Index...
|
I got my first "paid employment" when I met track manager Phil Storey at the Ten-Pin Bowling, fibbed about my age (14, but on the tall side), and got a job on the track at Brandon on Saturday nights. It felt very much like winning the lottery at the time! But my first "real" job came when I had a gap of several months between leaving KHVIII and going to university. As I had an interest in computers, and my dad (Arthur Walker - if anyone else worked there?) worked in the heavy press shop at GEC Stoke, he suggested I put in for a temporary vacancy as a computer operator in the then-new building in Brindle Avenue. One of their operators was about to go on maternity leave, so they needed someone to take her place.
They ran a three by eight hour shift system, Monday to Friday, because the computer had to be running continuously - I think it took about 6 hours just to process the pay!. I was initially assigned to a team of about three or four on the 6am-2pm shift, and then after a couple of weeks, during which I was obviously judged "OK", the boss - Reg Binns (I wonder if anyone else remembers him? Used to drive a beautiful MG Magnette.) - called me into his office. As several of his staff were women, and they were not allowed to work after 10pm, he was seriously stuck for staff on the 10pm-6am shift, and asked if I'd be willing to do it. I really wasn't keen, but he made it more and more attractive as he spoke: - I would be paid double time, for night shift work, and as I was a teenage lad, who "should have better things to do with his evenings", if I was a bit late he would cover for me, but - better still - he would give me every Friday off - with pay! So I signed up for this.

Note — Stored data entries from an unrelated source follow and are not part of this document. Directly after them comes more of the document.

Simulation summary

- Ga2Si2O7 (P2_1/c, #14), (010) surface plane, 9.4 Å thick film: r²SCAN E_vac − E_VBM 8.09 eV
- NbTaAl2O8 (Cm, #8), V_Al[0] center (site 1 of 2), cell size N_atoms = 36: GGA-PBEsol total spin moment per cell 3 μ_B, maximum site-projected spin moment 0.448 μ_B
- FeAl2 (Fd-3m), neutral Al-on-Fe antisite, 24-atom cell: LAK N(E) within ~0.4 eV of EF 0.578 states/eV per atom
- BiMg2Li2As (P-4m2, #115), In_Mg center, on 1 of 8 sublattice sites: r²SCAN unit-cell parameter a 4.585 Å, lattice parameter c 6.549 Å, average of the 10 shortest interatomic distances from the doping site 3.109 Å, volume change per atom 2.100 %
- Ni5Ge (Cmme), (110) surface, 6.0 Å film: r²SCAN N(E) within ~0.2 eV of EF 1.099 states/eV per atom, spin polarization near EF -57.46 %, maximum site-projected spin moment 0.818 μ_B
- InSnSbTe4 (R3m, #160), nanosheet, 1L: rev-vdW-DF2 (remark: doubtful) E_vac − E_VBM 5.35 eV
- Ti5NbC6 (P2/m, #10), V_C[0] center (site 1 of 4), 24-atom supercell, referenced to the pure elements: HSE (remark: doubtful: it includes the strain energy of another functional's geometry) formation energy 1.17 eV
- CuPtLa2Mg4 (Amm2, #38): M11-L N(E) within ~0.4 eV of EF 0.536 states/eV per atom
- Ca4Sb2N (I4/mmm, #139), (100) surface plane, 11.8 Å thick film: LDA (remark: doubtful: it includes the strain energy of another functional's geometry) surface energy 0.85 J m⁻²
- FeInB2O6 (R-3, #148): HSE (remark: not the ground state) calculated widest band gap in the vicinity of the Fermi level 3.570 eV, calculated energy separation between the highest filled and lowest empty states 3.570 eV, maximum site-projected spin moment 4.248 μ_B
- Sn2CaRb2Se4 (C2/m, #12): GGA-PBEsol ΔEf -1.05 eV per atom
- Co2Ir4MoTa (Pm, #6): GGA-PBEsol N(E) within ~0.4 eV of EF 0.677 states/eV per atom, mixing energy relative to TaIr2Co and MoIr2Co in the Ama2 structure -5.142 meV/atom
- ZnAg2SiS2Se2 (P1, #1): HSE calculated bandgap energy 1.89 eV
- AlZr2N (R-3m, #166), (11-20) surface plane, 9.6 Å thick film: r²SCAN mean nearest-neighbour distance 2.372 Å, film thickness measured between the outermost atomic centers 8.038 Å, minimum nearest-neighbour distance 2.115 Å
- Mo3S2Se4 (Cm, #8), nanosheet, 1L: HISS (remark: doubtful) conduction band minimum below the vacuum level 3.84 eV
- Sn2Zn2GeO8 (C2/m, #12), (100) surface plane, 10.4 Å thick film: MACE-MPA-0 (machine-learned potential) surface energy 0.26 J m⁻²
- HfTaAl4 (F-43m), Sc substituting for Hf, 1 in 4: r²SCAN N(E) within ~0.4 eV of EF 0.391 states/eV per atom
- Pt2NiGe4 (R-3m): GGA-PBEsol N(E) within ~0.2 eV of EF 0.370 states/eV per atom
- Ga3Al2As5 (I-4m2), (100) surface, 8.0 Å film: r²SCAN E_vac − E_VBM 5.38 eV
- SrCaAg (C2/m), (001) surface, 7.2 Å film: HSE work function φ 2.78 eV
- In3Ca4 (R-3, #148), (10-10) surface plane, 8.3 Å thick film: r²SCAN surface energy 0.69 J m⁻²
- stannite-type CdCu2GeTe4, Cr_Cu center, on 1 of 8 sublattice sites: PBEsol+DMFT largest lasting magnetic moment of any d shell in the paramagnetic regime 4.670 μ_B, max. d-shell μ_inst 4.708 μ_B
- CuYSTe (P2_1/c, #14), (010) surface plane, 3.7 Å thick film: HSE calculated Eg^dir 2.637 eV
- LuGaB2O5N (P1), far pair: r2SCAN+D3(BJ)-ATM (remark: doubtful: it includes the strain energy of another functional's geometry) pair binding energy (negative = bound) -0.017 eV
- altaite (lead telluride), Ti_Pb center, on 1 of 16 sublattice sites: DD-RSH-CAM total spin moment per cell 2 μ_B, maximum site-projected spin moment 1.632 μ_B
- IrB3 (P-6m2, #187), (11-20) surface plane, 8.7 Å thick film: r2SCAN+D3(BJ)+SOC surface energy 2.39 J m⁻²
- NaKRb4Sb2 (P-6m2, #187), As_Sb center (next to 3 K and 8 Rb), on 1 of 8 sublattice sites: HSE substitutional energy 0.37 eV
- Pb7Se6Te (R-3m, #166), Se_Pb[0] center (site 3 of 4), 42-atom supercell, referenced to the pure elements: HSE formation energy 2.78 eV
- InSb5Te9 (Cm, #8): HSE06+D3 cell volume per atom 32.0 Å^3/atom
- Pd2Ti, film, in (001) orientation,, about 9 Å thick, with cobalt in place of the outermost palladium: r²SCAN (remark: doubtful) N(E) within ~0.2 eV of EF 0.588 states/eV per atom, spin polarization near EF -11.36 %, maximum site-projected spin moment 1.559 μ_B
- ScY4S4 (I4/m, #87), In_Sc center, on 1 of 4 sublattice sites: BEEF-vdW N(E) within ~0.4 eV of EF 0.544 states/eV per atom
- Ga3NP2 (Imm2, #44), (010) surface plane, 10.9 Å thick film: GW (G0W0 from r2SCAN) calculated Eg^dir 1.648 eV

There were only two of us on the night-shift. My team leader was - if I remember right - an ex-RAF guy, who I got on with very well. After everyone else had gone, our job mostly involved monitoring the teletype, and from time to time it would tell us to "remove Magnetic Tape number 123456 and replace it with Tape number 98765", or words to that effect. These were the 2400ft tapes, the size of a large dinner plate, and with about a thousandth of the capacity of the tiniest of USB sticks you can buy these days. The payroll run required dozens of them. The computer itself occupied a room that must have been 20 metres by 10, or thereabouts, so when the computer didn't need our attention, we would do time trials racing around between the tape decks on our ergonomically designed and wheeled office chairs. We were quite well-matched, but I think I beat him a bit more often than he beat me.
One night, we were allocated a new task. Hundreds of brand new mag tapes had arrived, and we had to get them out of their expanded polystyrene packaging, put sticky number labels on them, "initialise" them, and store them in the racks. This went OK, until we were finding ourselves knee deep in polystyrene, and several big dustbins already full. My team leader sat down for a smoke and tried to think how we could get rid of all this rubbish, and casually dropped his fag-end in a small metal waste paper bin that contained some of the polystyrene fragments. They instantly vanished, leaving nothing but a tiny wisp of smoke. This of course was the solution to our problem, and we set up a nice little process, ripping the poly into smaller bits, tossing them into the bin, and setting fire to them. Problem solved! The only evidence was a small puddle of sticky resin in the bottom of the bins.
We turned up to work next night to find the place in total disarray. The afternoon shift told us that a smell "like burning electrical cables" had been detected by the morning shift. They had reported it, and the works fire brigade had tried - unsuccessfully - to find the source. They then also called in the City Fire Brigade, and together they pulled up all the flooring and pulled down all the ceiling tiles, and still couldn't find it. The computer had been switched off - for its own protection - all day. My team leader and I expressed our sympathy for the rotten day they'd all had, but kept our other thoughts to ourselves.
When the others had gone, Reg came in, smiling as usual. He told us the whole sorry tale, including how serious the problem might have been if it had indeed been an electrical fire, and we again sympathised and kept our other thoughts to ourselves. Then, he calmly looked down into one of the bins, casually nudged it with his foot, and told us that "I know it won't happen again though, don't I?". And strangely enough, it never did!